• _Assignment_
Check these statements against the text on the Scott Boras podcast interview below, answering yes or no for each and quoting the exact words that decide it: (a) The conversation on the podcast ran for less than an hour. (b) Boras says that an international draft will never exist. (c) Matt Wieters is a free agent at the time of the text.

• _Excerpt to read_

--------------------

Photo: Jae C. Hong/AP

Baseball agent Scott Boras was a guest on Jonah Keri’s podcast this week for an hour-and-a-half conversation that managed to be as dense as it was sprawling. Boras talked about the issues with a hypothetical international draft, suggested the idea of giving more money to prospects who aren’t in college, and didn’t pass up a chance to gush about his client Matt Wieters, who’s currently a free agent. A few excerpts:

On signing international players based off limited showcases:

It’s kind of like mail-order brides. You’re going off one dimension—are they a pretty girl—and then you’re buying them without knowing the psychology of someone you’re going to live with the rest of your life.


A lot of the Cuban players that have come over, we’re probably seeing about $300 million sitting in the minor leagues because we’ve done the mail-order technique.


The data clearly shows that those that are familiar with our culture are more than likely going to be much more efficient.

On the viability of an international draft and why Japanese and Korean players are a better bet for teams:

The problem with the international draft? There will never be an international draft because Mexico, Korea, Taiwan, Japan will never will allow its jurisdictional sovereignty to be given control to Major League Baseball because we have existing treaties. So which countries don’t have treaties? Only the impoverished, only the Third World, only those that are not in a position as a sovereignty to negotiate for the talent that is there and preserve the rights structure of their own leagues and what they do. I believe the international process is far better served by what we do with Japan and Korea and Taiwan.

--------------------

• _Raw data_
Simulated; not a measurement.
{"formula": "RbK2YI6", "space_group": "R3", "property": "electric field gradients and quadrupole couplings", "method": {"name": "r²SCAN+rVV10", "program": "dft", "known_error": "In our tests on 74 crystals, 83 quadrupole couplings of various elements lay typically 10% from the measured ones, and within 25% four times in five, though small ones can be far off."}, "notes": ["The gradients are for atoms at rest. Vzz is the tensor's principal value of largest size. A coupling is the size of eQVzz/h, for the isotope's tabulated quadrupole moment Q (Stone, IAEA, INDC(NDS)-0833, 2021). A site's number counts its element's sites in the structure's order.", "Spin–orbit coupling is left out, which can move the gradients at and beside I. In our tests it moved some heavy elements' by next to nothing, and Bi's in Bi₂Se₃ by over half.", "The remaining notes are on the crystal's structure and ground state.", "The gap of a halide in r²SCAN+rVV10 is typically 25 to 35% too narrow, by our tests.", "With spin–orbit coupling a gap in r²SCAN+rVV10 is usually too narrow, so it needn't be nearer the real one than the gap without."], "values": {"sites": {"Rb": {"Vzz_1e21_V_per_m2": 1.23, "asymmetry": 0.0, "isotope": "87Rb", "quadrupole_coupling_size_MHz": 3.97, "highest_NQR_line_MHz": 1.99}, "K1": {"Vzz_1e21_V_per_m2": 0.77, "asymmetry": 0.0, "isotope": "39K", "quadrupole_coupling_size_MHz": 1.12, "highest_NQR_line_MHz": 0.56}, "K2": {"Vzz_1e21_V_per_m2": 0.32, "asymmetry": 0.0, "isotope": "39K", "quadrupole_coupling_size_MHz": 0.464, "highest_NQR_line_MHz": 0.232}, "Y": {"Vzz_1e21_V_per_m2": -0.34, "asymmetry": 0.0}, "I1": {"Vzz_1e21_V_per_m2": 14.5, "asymmetry": 0.29, "Vzz_axis": "towards a neighbouring Y", "isotope": "127I", "quadrupole_coupling_size_MHz": 241, "highest_NQR_line_MHz": 71.2}, "I2": {"Vzz_1e21_V_per_m2": 15.7, "asymmetry": 0.33, "Vzz_axis": "towards a neighbouring Y", "isotope": "127I", "quadrupole_coupling_size_MHz": 260, "highest_NQR_line_MHz": 76.5}}}, "structure": {"cell": {"a": 8.624, "c": 22.074}, "sites": [["Rb", "3a", 0, 0, 0], ["K", "3a", 0, 0, 0.1985], ["K", "3a", 0, 0, 0.7155], ["Y", "3a", 0, 0, 0.512], ["I", "9b", -0.0019, 0.7198, 0.5959], ["I", "9b", 0.0592, 0.3586, 0.1021]], "relaxed_in": "r²SCAN+rVV10", "starting_structure": "a calculated one from the Alexandria database"}, "ground_state": {"method": "r²SCAN+rVV10", "program": "dft", "energy_above_hull_meV_per_atom": 40, "magnetic_order": "none"}, "notes_on_the_results": {"notes": ["By Löwdin's projections, I1's p orbital along the axis of Vzz holds 1.77 electrons, and the two across it 1.90 each on average; I2's p orbital along the axis of Vzz holds 1.77 electrons, and the two across it 1.90 each on average. These counts move charge from anions to cations, so they compare only between sites with like neighbours, and to about 0.03 electron. In our tests an imbalance of under 0.2 electron followed the gradient poorly."]}, "run_times": {"this_property": ["r²SCAN+rVV10 single point with electric field gradients (10 atoms, 98 k-points): 49 s on 4 vCPUs (Intel Xeon).", "r²SCAN+rVV10 single point (10 atoms, 98 k-points): 61 s on 4 vCPUs (Intel Xeon).", "Together these used 7.3 vCPU-minutes."]}}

--------------------

• _Your response_
(a) No: "an hour-and-a-half conversation"
(b) Yes: "There will never be an international draft"
(c) Yes: "currently a free agent"